Simplify Asset Management has announced the launch of Simplify US Equity plus GBTC ETF. Filed with the US Securities and Exchange Commission (SEC) on May 23, the fund will invest at least 80% of its net assets in equity securities. The vast majority of the fund's equity portion is invested in the iShares Core S&P 500 ETF and the remaining in futures contracts. 10% of the fund is invested in Bitcoin (allocation capped at 15%) through Grayscale Bitcoin Trust (GBTC). Paul Kim, CEO of Simplify, said in a statement,

“Recent research has shown how uncorrelated crypto assets are to equity and fixed income markets, making them a possibly compelling part of a well-diversified portfolio.” “But allocating to crypto-assets is difficult since over-the-counter offerings can present a host of challenges for investors and advisors, managing direct crypto exposure can be incredibly time consuming and onerous, and there remains no ETF on the market providing direct exposure to crypto itself.”

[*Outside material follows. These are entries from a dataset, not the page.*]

Relaxed structures: InN

Biaxial strain was applied to InN in the (10-10) plane. Positive strain is tensile. The atoms and the rest of the lattice relaxed, so that the only stress is the imposed one.

InN (P63mc), relaxed in AM05 (SIESTA):
{"group": "P6_3mc", "cell": {"a": 3.569, "c": 5.761}, "sites": [["In", "2b", "1/3", "2/3", 0.4996], ["N", "2b", "1/3", "2/3", 0.1204]]}

InN (P63mc), -1.5% biaxial strain in the (10-10) plane, relaxed in r2SCAN (VASP):
{"group": "Cmc2_1", "cell": {"a": 3.498, "b": 6.235, "c": 5.641}, "sites": [["In", "4a", 0, 0.3348, 0.4986], ["N", "4a", 0, 0.3362, 0.8814]]}

InN (P63mc), -1.5% biaxial strain in the (10-10) plane, relaxed in PBEsol (ABINIT):
{"group": "Cmc2_1", "cell": {"a": 3.488, "b": 6.219, "c": 5.636}, "sites": [["In", "4a", 0, 0.3348, 0.4989], ["N", "4a", 0, 0.3362, 0.8811]]}

InN (P63mc), -1.5% biaxial strain in the (10-10) plane, relaxed in PBE+D3(BJ) (VASP):
{"group": "Cmc2_1", "cell": {"a": 3.504, "b": 6.246, "c": 5.664}, "sites": [["In", "4a", 0, 0.3347, 0.4989], ["N", "4a", 0, 0.3363, 0.8811]]}

InN (P63mc), -1.5% biaxial strain in the (10-10) plane, relaxed in AM05 (SIESTA):
{"group": "Cmc2_1", "cell": {"a": 3.515, "b": 6.264, "c": 5.673}, "sites": [["In", "4a", 0, 0.3344, 0.4987], ["N", "4a", 0, 0.3365, 0.8813]]}

InN (P63mc), -3% biaxial strain in the (10-10) plane, relaxed in r2SCAN (VASP):
{"group": "Cmc2_1", "cell": {"a": 3.445, "b": 6.323, "c": 5.555}, "sites": [["In", "4a", 0, 0.3364, 0.4966], ["N", "4a", 0, 0.3388, 0.8834]]}

InN (P63mc), -3% biaxial strain in the (10-10) plane, relaxed in PBEsol (ABINIT):
{"group": "Cmc2_1", "cell": {"a": 3.435, "b": 6.308, "c": 5.55}, "sites": [["In", "4a", 0, 0.3364, 0.4969], ["N", "4a", 0, 0.339, 0.8831]]}

InN (P63mc), -3% biaxial strain in the (10-10) plane, relaxed in PBE+D3(BJ) (VASP):
{"group": "Cmc2_1", "cell": {"a": 3.451, "b": 6.334, "c": 5.577}, "sites": [["In", "4a", 0, 0.3363, 0.497], ["N", "4a", 0, 0.3391, 0.883]]}

InN (P63mc), -3% biaxial strain in the (10-10) plane, relaxed in AM05 (SIESTA):
{"group": "Cmc2_1", "cell": {"a": 3.462, "b": 6.35, "c": 5.587}, "sites": [["In", "4a", 0, 0.3355, 0.4968], ["N", "4a", 0, 0.3396, 0.8832]]}

InN (P63mc), -4.5% biaxial strain in the (10-10) plane, relaxed in r2SCAN (VASP):
{"group": "Cmc2_1", "cell": {"a": 3.391, "b": 6.415, "c": 5.47}, "sites": [["In", "4a", 0, 0.3382, 0.4943], ["N", "4a", 0, 0.3414, 0.8857]]}

InN (P63mc), -4.5% biaxial strain in the (10-10) plane, relaxed in PBEsol (ABINIT):
{"group": "Cmc2_1", "cell": {"a": 3.382, "b": 6.4, "c": 5.464}, "sites": [["In", "4a", 0, 0.3381, 0.4946], ["N", "4a", 0, 0.3415, 0.8854]]}

InN (P63mc), -4.5% biaxial strain in the (10-10) plane, relaxed in PBE+D3(BJ) (VASP):
{"group": "Cmc2_1", "cell": {"a": 3.397, "b": 6.425, "c": 5.491}, "sites": [["In", "4a", 0, 0.3379, 0.4947], ["N", "4a", 0, 0.3417, 0.8853]]}

InN (P63mc), -4.5% biaxial strain in the (10-10) plane, relaxed in AM05 (SIESTA):
{"group": "Cmc2_1", "cell": {"a": 3.408, "b": 6.44, "c": 5.501}, "sites": [["In", "4a", 0, 0.3374, 0.4946], ["N", "4a", 0, 0.342, 0.8854]]}

InN (P63mc), -4.5% biaxial strain in the (10-10) plane, other dimensions held, relaxed in r2SCAN (VASP):
{"group": "Cmc2_1", "cell": {"a": 3.391, "b": 6.151, "c": 5.47}, "sites": [["In", "4a", 0, 0.3361, 0.497], ["N", "4a", 0, 0.338, 0.883]]}

InN (P63mc), -4.5% biaxial strain in the (10-10) plane, other dimensions held, relaxed in PBEsol (ABINIT):
{"group": "Cmc2_1", "cell": {"a": 3.382, "b": 6.133, "c": 5.464}, "sites": [["In", "4a", 0, 0.336, 0.4974], ["N", "4a", 0, 0.3381, 0.8826]]}

InN (P63mc), -4.5% biaxial strain in the (10-10) plane, other dimensions held, relaxed in PBE+D3(BJ) (VASP):
{"group": "Cmc2_1", "cell": {"a": 3.397, "b": 6.162, "c": 5.491}, "sites": [["In", "4a", 0, 0.3359, 0.4974], ["N", "4a", 0, 0.3382, 0.8826]]}

InN (P63mc), -4.5% biaxial strain in the (10-10) plane, other dimensions held, relaxed in AM05 (SIESTA):
{"group": "Cmc2_1", "cell": {"a": 3.408, "b": 6.181, "c": 5.501}, "sites": [["In", "4a", 0, 0.3355, 0.497], ["N", "4a", 0, 0.3386, 0.883]]}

Through its SPBC, Simplify aims to solve these challenges and provide a “liquid, scalable way to add Bitcoin exposure to a portfolio.” The Fund charges a fee of 0.50%. While the “true diehard” crypto investors are already into bitcoin, a “vast majority of U.S. investors have yet to invest in crypto,” said Kim, adding that surveys show the majority of financial advisors have been asked about crypto by their clients. GBTC is a closed-end fund that invests in Bitcoin, which is currently trading at a discount of nearly 13%, recovering from a 21.23% low from May 14. As we reported, GBTC shares which are locked for a six-month period, will start unlocking by this weekend and gain pace next month, especially in the second half of June, and the biggest unlock of shares in mid-July that will flood the market.

“We’re acquiring bitcoin via GBTC at a discount,” Kim said. “If GBTC trades at a premium in the future, we can manage the entry and rebalancing both from tax and strategic targeting perspectives, and also from the standpoint of the premium/discount.”